Example 13 is the system according to claim 7, wherein a match is determined when a difference between a predicted value for hook load and a measured value for hook load, falls within a predetermined range therefor or does not exceed a threshold therefor.
Example 14 is the system according to claim 7, wherein a match is determined when a difference between a predicted torque and a measured value for torque, falls within a predetermined range therefor or does not exceed a threshold therefor.
Example 15 is a non-transitory computer-readable medium storing a plurality of instructions executable by one or more processors that cause the one or more processors to perform operations comprising: acquiring well data associated with a well being drilled, wherein the well data comprises one or more of inclination, azimuth, and drilling mud weight; measuring a hook load and a torque at a surface location; providing the well data and drillstring data to a torque and drag model, wherein the drillstring data comprises data relating to a geometry of a drillstring located in the well; determining a predicted hook load at the surface location and a predicted torque using the torque and drag model; adjusting one or more friction coefficients of the torque and drag model such that one or both of the predicted hook load at the surface location, the predicted torque matches the measured hook load or torque at the surface location; responsive to the adjusting one or more friction coefficients, determining wellbore friction using the torque and drag model; and controlling one or more drilling parameters for drilling the well using the determined wellbore friction at the surface location.
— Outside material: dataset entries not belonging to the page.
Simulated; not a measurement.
{"formula": "ErMoO4F", "space_group": "P2_1/c", "property": "point defect", "of": {"defect": "Mo vacancy"}, "method": {"name": "r²SCAN supercell at one k-point, searched from several starting structures in PBEsol, corrected for its size, and set against HSE06's band edges", "program": "VASP 6.6.1, with our DFT code for the band edges and the permittivity, and pydefect 0.10.1 for the correction"}, "notes": ["Charges from +4 to −6 were calculated, in a supercell of 84 atoms whose images lie 9.8 Å apart. There, at one mean-value k-point, away from Γ, VASP relaxed 53 defect structures with PBEsol, and then, with r²SCAN, the best at each charge that the defect held. A relaxation stops, often at its first step in the second functional, once it is predicted to gain under 4 meV more in the first or 8 meV in the second, and that gain is counted. One that runs out of steps may have up to 50 meV left. The size correction (after Kumagai and Oba) uses a static permittivity of 8.9 to 11.6 by axis.", "Only the nearest neighbours are listed, so longer bonds may be left out.", "The remaining notes are on the crystal's structure and ground state.", "Er is calculated as trivalent, with its 4f electrons held in the core, so their moment and levels are left out. Its PAW file is pslibrary's, regenerated with an added f projector that was set by agreement with VASP.", "The gap in r²SCAN is usually too narrow, but the 4f levels that are left out, above all Pr's and Tb's, can really lie inside a wide gap, and make the real one narrower still."], "caution": "Some of these results are doubtful; see the notes after them.", "structure": {"cell": {"a": 5.161, "b": 12.183, "c": 6.587, "beta": 113.22}, "sites": [["Er", "4e", 0.1388, 0.0506, 0.3006], ["Mo", "4e", 0.4221, 0.1437, 0.871], ["O", "4e", 0.1905, 0.0651, 0.9625], ["O", "4e", 0.2602, 0.6536, 0.4039], ["O", "4e", 0.3081, 0.2219, 0.2945], ["O", "4e", 0.4976, 0.069, 0.6628], ["F", "4e", 0.0427, 0.5984, 0.9623]], "relaxed_in": "r²SCAN", "starting_structure": "a calculated one from the Materials Project"}, "values": {"stable_charges": null, "transition_levels": null, "formation_energy_with_fermi_level_at_valence_band_top_eV": null, "formation_energy_with_fermi_level_in_mid_gap_eV": null}, "ground_state": {"method": "r²SCAN", "program": "our DFT code", "energy_above_hull_meV_per_atom": 0, "magnetic_order_without_4f_moments": "none"}, "notes_on_the_results": {"notes": ["The band edges are HSE06's, by our DFT code, 5.2 eV apart. Aligned by the mean electrostatic potential, HSE06's valence-band top lies 0.72 eV below r²SCAN's, and its conduction-band bottom 0.38 eV above r²SCAN's, whose gap is 4.14 eV with the supercell's settings. The 4f electrons of Er are held in the core, so any band edge, level or trapping that they would bring is left out. Unless it is said below, a deep level stays put while those edges move, so its depth changes by that edge's shift.", "The defect's levels aren't settled, since at a charge of −4 and −6 a run didn't finish or didn't settle.", "The study goes on without counting those runs of the defect, so none of the numbers below is settled. That leaves no calculated state at a charge of −6, though one there may be stable. It may lie far lower, so any formation energy below may be far too high, and any charge beyond those that were calculated is a guess. As the Fermi level rises through the gap, the defect's charge goes from +3 to +1, then 0, then −1, then −3. (+3/+1) lies 1.22 eV above the valence-band top and 4.02 eV below the conduction-band bottom. It takes more than one electron at once (negative U), and there the charge +2 lies 0.63 eV higher. (+1/0) lies 2.73 eV above the valence-band top and 2.51 eV below the conduction-band bottom. (0/−1) lies 2.91 eV above the valence-band top and 2.33 eV below the conduction-band bottom. (−1/−3) lies 3.62 eV above the valence-band top and 1.62 eV below the conduction-band bottom. It takes more than one electron at once (negative U), and there the charge −2 lies 0.45 eV higher.", "At a charge of −3, with one unpaired electron and 96% of the atoms' spin on two O, its 4 nearest O (at first 1.73 to 1.81 Å away) move by up to 0.6 Å outwards and 0.2 Å inwards, and two O have formed a bond of 1.34 Å. At a charge of −1, with one unpaired electron and 83% of the atoms' spin on two O, one O atom nearby moves 1.9 Å, into the empty site, and then has 2 O at 1.29 to 1.44 Å. At a charge of 0, one O atom nearby moves 1.9 Å, into the empty site, and then has 2 O at 1.44 Å, while one other O atom moves 1.7 Å, and 4 atoms have between them formed 3 O–O bonds of 1.44 Å. At a charge of +1, with one unpaired electron and 89% of the atoms' spin on two O, one O atom nearby moves 1.8 Å, into the empty site, and then has 1 O at 1.32 Å, while one other O atom moves 1.7 Å, and 4 atoms have between them formed 2 O–O bonds of 1.26 to 1.32 Å. At a charge of +3, with one unpaired electron and 86% of the atoms' spin on four O, one O atom nearby moves 2.6 Å, into the empty site, and then has 1 O at 1.20 Å, while one other O atom moves 1.7 Å towards the site, and 4 atoms have between them formed 2 O–O bonds of 1.20 Å.", "Formation energy, not settled: 6.85 eV with the Fermi level in mid-gap (1.80 eV at the valence-band top and 1.39 eV at the conduction-band bottom), under the conditions of growth that favour the defect most, with a chemical potential, counted from the element at 0 K, of −5.49 eV for Mo, in equilibrium with O₂ gas at 1000 K and 1 bar, solid Er₃O₂F₅ from the Materials Project and solid Er₂MoO₆ from the Materials Project. Under the conditions that favour it least, it costs 4.09 eV more.", "At a charge of 0 the defect can capture a hole from the valence-band top, which frees 2.73 eV. Its luminescence isn't settled, since its levels aren't, so these numbers are only for information. The atoms then move, by 6.3 amu^½ Å in mass-weighted distance, and give 1.94 eV to phonons, so the emission peaks at 0.79 eV. Of that relaxation, 0.31 eV is the correction for the cell's size, mostly for the ions' polarisation beyond it. The motion and its forces are only those within the cell. By the forces that set off that motion, the phonons' mean energy is 40 meV, and so the Huang–Rhys factor is 49. That makes the band 0.65 eV wide at half its height in the cold, and 0.81 eV at 300 K. The two states' parabolas cross 0.08 eV up, which is the classical barrier to capture without light. Any error in HSE06's gap passes into these energies.", "At a charge of +3, +2, −2, −4 and −6 at least one starting structure didn't settle, or rearranged the whole cell, and is left out. At a charge of −4 or above, the vacancy's holes can bond the anions around it in many ways. So further starting structures brought those anions together, or moved one towards the empty site. The most promising new structures, if any, were also relaxed in r²SCAN, and count where it finds them clearly lower. A still lower one isn't ruled out."], "on_the_method": {"known_error": "This sort of defect wasn't checked systematically, but donors' levels deeper than 0.1 eV were 0.4 eV from measured ones on average, and anion vacancies' 0.6 eV; formation energies were 0.5 eV off for Schottky and Frenkel pairs, nearly all in halides, and a like calculation of neutral oxygen vacancies was 0.8 eV off."}}, "run_times": {"this_property": ["Our DFT code, r²SCAN single point (28 atoms, 24 k-points): 15 s on 4 vCPUs (AMD EPYC).", "Our DFT code, HSE06 single point with band energies (28 atoms, 18 k-points, bands at 3 k-points): 3.5 min on 16 vCPUs (AMD EPYC).", "Our DFT code, r²SCAN single point with band energies (28 atoms, 48 k-points, bands at 4 k-points): 10 s on 16 vCPUs (AMD EPYC).", "Our DFT code, r²SCAN DFPT Γ-point phonons, permittivity and Born charges with their ground state (28 atoms, 24 k-points): 32 min on 16 vCPUs (Intel Xeon).", "pydefect, finite-size charge corrections, 41 runs: 2 to 4 s each on 4 vCPUs (AMD EPYC), summing to 92 s.", "Its runs, timed or not, include those on the perfect crystal, and any on an element, but not those behind its hull of competing phases."]}}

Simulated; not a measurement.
{"formula": "TlCl", "space_group": "Pm-3m", "property": "the elastic constants, and the bulk, shear and Young's moduli", "method": {"name": "small strains, starting from the crystal as relaxed in AM05", "program": "VASP 6.6.1", "run_in": "AM05", "as_run": ["VASP strained the relaxed crystal, in AM05."], "in_general": "The cell is strained slightly along each independent direction, its atoms are relaxed, and the elastic constants are read from the stresses, in the ground state's own method and magnetic order. The moduli are Hill's means for a dense polycrystal at 0 K. They say how a perfect crystal gives at first, and nothing of when it yields or breaks. Our DFT code, VASP or ABINIT gives the forces and stresses, and our own scripts fit the constants to them. Outside our DFT code they also relax the atoms, and they correct VASP's stress for its cutoff."}, "notes": ["VASP strained the relaxed crystal, in AM05."], "structure": {"cell": {"a": 3.822}, "sites": [["Tl", "1a", 0, 0, 0], ["Cl", "1b", 0.5, 0.5, 0.5]], "relaxed_in": "AM05", "starting_structure": "a measured one from the Crystallography Open Database"}, "values": {"bulk_modulus_in_GPa": 24, "shear_modulus_in_GPa": 9, "Young's_modulus_in_GPa": 25}, "notes_on_the_results": {"notes": ["Elastic constants in GPa (atoms relaxed under strains of about 1%): C₁₁ = 42.4, C₁₂ = 15.2, C₄₄ = 7.4.", "A polycrystal, by Hill's mean: bulk modulus 24.3 GPa, shear modulus 9.5 GPa, Young's modulus 25.1 GPa, Poisson's ratio 0.33."]}, "run_times": {"this_calculation": ["The learned potential PET-OMat, finite-difference Hessian to precondition DFT's relaxation, 2 runs (2 atoms): 1 s each on 4 vCPUs (AMD EPYC).", "VASP, AM05 relaxation in a fixed cell for the elastic constants, 2 runs (2 atoms, 500 k-points, 1 step): 11 to 20 s each on 16 vCPUs.", "Together these used 8.4 vCPU-minutes."]}}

0.445], ["C", 0.5, 0.8333, 0.445], ["C", 0.5, 0.3333, 0.445], ["C", 0.6667, 0.6667, 0.445], ["C", 0.8333, 0.0, 0.445], ["C", 0.6667, 0.1667, 0.445], ["C", 0.8333, 0.5, 0.445], ["C", 0.0, 0.8333, 0.445], ["C", 0.0, 0.3333, 0.445], ["Si", 0.1667, 0.6667, 0.4063], ["Si", 0.3333, 0.0, 0.4063], ["Si", 0.1667, 0.1667, 0.4063], ["Si", 0.3333, 0.5, 0.4063], ["Si", 0.5, 0.8333, 0.4063], ["Si", 0.5, 0.3333, 0.4063], ["Si", 0.6667, 0.6667, 0.4063], ["Si", 0.8333, 0.0, 0.4063], ["Si", 0.6667, 0.1667, 0.4063], ["Si", 0.8333, 0.5, 0.4063], ["Si", 0.0, 0.8333, 0.4063], ["Si", 0.0, 0.3333, 0.4063], ["C", 1.0, 0.5, 0.3936], ["C", 0.1667, 0.8333, 0.3936], ["C", 0.0, 0.0, 0.3936], ["C", 0.1667, 0.3333, 0.3936], ["C", 0.3333, 0.6667, 0.3936], ["C", 0.3333, 0.1667, 0.3936], ["C", 0.5, 0.5, 0.3936], ["C", 0.6667, 0.8333, 0.3936], ["C", 0.5, 1.0, 0.3936], ["C", 0.6667, 0.3333, 0.3936], ["C", 0.8333, 0.6667, 0.3936], ["C", 0.8333, 0.1667, 0.3936], ["Si", 1.0, 0.5, 0.3548], ["Si", 0.1667, 0.8333, 0.3548], ["Si", 0.0, 0.0, 0.3548], ["Si", 0.1667, 0.3333, 0.3548], ["Si", 0.3333, 0.6667, 0.3548], ["Si", 0.3333, 0.1667, 0.3548], ["Si", 0.5, 0.5, 0.3548], ["Si", 0.6667, 0.8333, 0.3548], ["Si", 0.5, 1.0, 0.3548], ["Si", 0.6667, 0.3333, 0.3548], ["Si", 0.8333, 0.6667, 0.3548], ["Si", 0.8333, 0.1667, 0.3548], ["C", 0.1667, 0.6667, 0.3419], ["C", 0.3333, 0.0, 0.3419], ["C", 0.1667, 0.1667, 0.3419], ["C", 0.3333, 0.5, 0.3419], ["C", 0.5, 0.8333, 0.3419], ["C", 0.5, 0.3333, 0.3419], ["C", 0.6667, 0.6667, 0.3419], ["C", 0.8333, 0.0, 0.3419], ["C", 0.6667, 0.1667, 0.3419], ["C", 0.8333, 0.5, 0.3419], ["C", 0.0, 0.8333, 0.3419], ["C", 0.0, 0.3333,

Example 16 is the non-transitory computer-readable medium of example(s) 15, wherein the operations are performed automatically by a computer system that is coupled to one or more control systems of a drilling rig drilling the well.
Example 17 is the non-transitory computer-readable medium of example(s) 15, wherein the well data comprises a plurality of inclination, azimuth, drilling mud weight, and geometry of the well.
Example 18 is the non-transitory computer-readable medium of example(s) 15, wherein measuring the hook load and the torque at the surface location further comprises measuring and recording the hook load and torque at a steady state condition during one or more operations comprising one or more of hoisting or lowering, with a bit off bottom with or without rotating a pipe and rotating the pipe while the bit is off bottom without moving a drawworks.
Example 19 is the non-transitory computer-readable medium of example(s) 18, wherein the operations further comprise detecting the steady state condition during drilling and, when the steady state condition is detected, capturing the steady state condition by at least one of one or more filters that monitor drilling operations for the steady state condition, a predetermined condition that is input by an operator, and an automated sequence programmed to capture data that can be used to calibrate the torque and drag model.
Example 20 is the non-transitory computer-readable medium of example(s) 15, wherein the predicted hook load or the predicted torque are determined to match the measured hook load or the predicted torque, respectively, when their values are within a predetermined range therefor.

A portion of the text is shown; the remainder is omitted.